Moonshot AI open-sources FlashKDA attention kernels with 2.2x speedup

The CUTLASS-based kernel for Kimi Delta Attention drops in as a flash-linear-attention backend, hitting 1.72–2.22x prefill speedup on Nvidia H20 GPUs.

Moonshot AI released FlashKDA on April 30, an open-source CUTLASS-based CUDA kernel for the Kimi Delta Attention mechanism that powers its Kimi-K2.6 model. Published on GitHub under MIT license, the kernel reports 1.72x to 2.22x prefill speedup over the flash-linear-attention baseline on Nvidia H20 GPUs, with the peak appearing in variable-length batched workloads — the realistic case for inference serving.

The integration story is the news. FlashKDA auto-dispatches from flash-linear-attention's existing chunk_kda interface, meaning codebases already using flash-linear-attention pick up the speedup with no manual rewiring. It targets Hopper-class hardware (H100, H20 and above) with CUDA 12.9+ and PyTorch 2.4+, fixed at head dimension 128, and supports cu_seqlens-style packed batching natively.

Linear-attention variants like KDA matter for one reason: long context costs less. Standard attention scales quadratically with sequence length; delta and linear attention trade some expressivity for near-linear cost. By open-sourcing the production kernel — not just the architecture paper — Moonshot is doing what DeepSeek did with its inference stack: removing the implementation gap that usually keeps academic attention variants out of real systems.
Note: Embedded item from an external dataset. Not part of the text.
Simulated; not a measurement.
{"formula": "AgIr(SO4)2", "space_group": "C2/m", "property": "band gap under pressure", "method": {"name": "r²SCAN, from cells of slightly less and more volume with the shape and atoms relaxed, at 0 K", "program": "dft", "known_error": "In our tests of r²SCAN on nine mostly stiff crystals without moments, the gap's dE/d ln V was on average 1.0 eV from the measured one and its dE/dP 7 meV per GPa, though a soft crystal's error per GPa can be many times that."}, "notes": ["The slopes leave out spin–orbit coupling, which can change them.", "The remaining notes are on the crystal's structure and ground state.", "r²SCAN puts Cu's and Ag's filled d levels too high, so such a compound's gap is typically 0.8 to 1.5 eV too narrow, and can close."], "caution": "Some of these results are doubtful; see the notes after them.", "structure": {"cell": {"a": 7.971, "b": 5.164, "c": 7.334, "beta": 93.21}, "sites": [["Ag", "2a", 0, 0, 0], ["Ir", "2c", 0, 0, 0.5], ["S", "4i", 0.3666, 0, 0.7143], ["O", "4i", 0.2544, 0, 0.5464], ["O", "4i", 0.2884, 0, 0.8865], ["O", "8j", 0.0209, 0.2643, 0.2932]], "relaxed_in": "r²SCAN", "starting_structure": "a calculated one, made by putting other elements into a structure from the Materials Project or the Crystallography Open Database and relaxing it with the learned potential PET-OMat"}, "values": {"gap_slope_with_pressure_meV_per_GPa": 22.6, "gap_slope_with_log_volume_eV": -1.02, "least_direct_gap_slope_with_log_volume_eV": -1.14, "hydrostatic_bulk_modulus_GPa": 45.2}, "ground_state": {"method": "r²SCAN", "program": "dft", "energy_above_hull_meV_per_atom": 0, "band_gap_eV": 2.18, "band_gap_with_spin_orbit_eV": 2.17, "magnetic_order": "none"}, "notes_on_the_results": {"notes": ["With 2% less and more volume (steps of 0.02 in ln V), and the shape and atoms relaxed, the pressure changes by +0.97 and −0.84 GPa, which is a bulk modulus of 45.2 GPa. Each 1% of volume changes a by 0.40%, b by 0.06% and c by 0.49%, and the angles too.", "The r²SCAN gap changes by +21 meV when squeezed and by −20 meV when stretched, so dE/d ln V is −1.02 eV and dE/dP is 22.6 meV per GPa.", "The least direct gap changes by +22 meV when squeezed and by −24 meV when stretched, so its dE/d ln V is −1.14 eV and its dE/dP is 25.3 meV per GPa.", "Its elastic constants didn't settle whether the structure is mechanically stable, and these results are for it with its symmetry kept."]}, "run_times": {"this_property": ["r²SCAN relaxation in a fixed cell, 9 runs (12 atoms, 288 k-points): from 10 s (3 steps) to 37 s (4 steps) on 16 vCPUs, summing to 3.0 min.", "r²SCAN single point with band energies, 3 runs (12 atoms, 64 k-points, bands at 43 k-points): 10 s each on 4 vCPUs (AMD EPYC), summing to 30 s.", "Together these used 50 vCPU-minutes."]}}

Open-source kernels that drop into a popular framework are how an architecture actually gets adopted.

Takeaway for learners: model architecture papers rarely change the world on their own. What changes the world is when someone ships the kernels that make the architecture practical on commodity hardware. If you want to understand which efficiency techniques will actually shape AI in the next year, watch the GitHub repos of the labs releasing kernels and serving stacks, not just model weights.